--- Reading passage ---

Textacy

Latest version: v0.13.0

Safety actively analyzes 693883 Python packages for vulnerabilities to keep your Python projects secure.

Page 5 of 6

0.2.5

Fixed:

- Added (missing) `pyemd` and `python-levenshtein` dependencies to requirements
and setup files
- Fixed bug in `data.load_depechemood()` arising from the Py2 `csv` module's
inability to take unicode as input (thanks to robclewley, issue 25)

0.2.4

New and Changed:

- New features for `TextDoc` and `TextCorpus` classes
- added `.save()` methods and `.load()` classmethods, which allows for fast
serialization of parsed documents/corpora and associated metadata to/from
disk --- with an important caveat: if `spacy.Vocab` object used to serialize
and deserialize is not the same, there will be problems, making this format
useful as short-term but not long-term storage
- `TextCorpus` may now be instantiated with an already-loaded spaCy pipeline,
which may or may not have all models loaded; it can still be instantiated
using a language code string ('en', 'de') to load a spaCy pipeline that
includes all models by default
- `TextDoc` methods wrapping `extract` and `keyterms` functions now have full
documentation rather than forwarding users to the wrapped functions themselves;
more irritating on the dev side, but much less irritating on the user side :)
- Added a `distance.py` module containing several document, set, and string distance metrics
- word movers: document distance as distance between individual words represented
by word2vec vectors, normalized
- "word2vec": token, span, or document distance as cosine distance between
(average) word2vec representations, normalized
- jaccard: string or set(string) distance as intersection / overlap, normalized,
with optional fuzzy-matching across set members
- hamming: distance between two strings as number of substititions, optionally
normalized
- levenshtein: distance between two strings as number of substitions, deletions,
and insertions, optionally normalized (and removed a redundant function from
the still-orphaned `math_utils.py` module)

---

Problem description: List the names of all the distance metrics that the Textacy release notes give for the `distance.py` module.

--- Extracted records ---

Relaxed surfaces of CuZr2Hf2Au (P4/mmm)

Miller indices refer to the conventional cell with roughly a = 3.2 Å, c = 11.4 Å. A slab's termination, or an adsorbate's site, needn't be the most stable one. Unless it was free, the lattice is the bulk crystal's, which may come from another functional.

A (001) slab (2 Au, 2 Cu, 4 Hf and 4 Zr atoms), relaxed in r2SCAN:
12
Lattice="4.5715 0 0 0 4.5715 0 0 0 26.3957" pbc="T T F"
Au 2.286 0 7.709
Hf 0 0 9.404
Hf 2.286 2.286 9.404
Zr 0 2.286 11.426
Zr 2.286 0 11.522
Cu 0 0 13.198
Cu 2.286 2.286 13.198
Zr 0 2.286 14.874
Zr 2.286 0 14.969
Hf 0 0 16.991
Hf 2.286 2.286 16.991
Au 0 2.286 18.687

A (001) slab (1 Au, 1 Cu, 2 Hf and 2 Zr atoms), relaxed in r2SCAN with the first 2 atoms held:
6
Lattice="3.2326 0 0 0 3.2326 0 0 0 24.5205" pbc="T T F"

---
--- Extracted records ---

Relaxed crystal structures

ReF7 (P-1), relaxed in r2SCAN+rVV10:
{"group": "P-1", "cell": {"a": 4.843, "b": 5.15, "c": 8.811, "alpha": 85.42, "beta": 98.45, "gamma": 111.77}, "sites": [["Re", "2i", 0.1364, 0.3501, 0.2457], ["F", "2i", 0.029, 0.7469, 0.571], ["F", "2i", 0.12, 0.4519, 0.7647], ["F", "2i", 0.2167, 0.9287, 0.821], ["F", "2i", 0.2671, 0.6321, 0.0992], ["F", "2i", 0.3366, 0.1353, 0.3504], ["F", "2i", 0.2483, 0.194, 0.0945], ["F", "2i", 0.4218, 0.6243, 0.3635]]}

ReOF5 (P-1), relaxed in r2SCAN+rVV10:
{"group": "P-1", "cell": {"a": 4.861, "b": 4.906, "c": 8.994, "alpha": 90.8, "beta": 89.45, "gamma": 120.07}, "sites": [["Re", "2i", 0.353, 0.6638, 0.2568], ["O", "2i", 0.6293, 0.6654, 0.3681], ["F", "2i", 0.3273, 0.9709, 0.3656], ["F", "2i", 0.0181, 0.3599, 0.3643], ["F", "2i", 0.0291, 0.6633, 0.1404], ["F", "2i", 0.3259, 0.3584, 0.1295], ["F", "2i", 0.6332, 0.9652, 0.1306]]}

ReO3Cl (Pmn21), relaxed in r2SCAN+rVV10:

---

Result for this exercise:
- word movers
- word2vec
- jaccard
- hamming
- levenshtein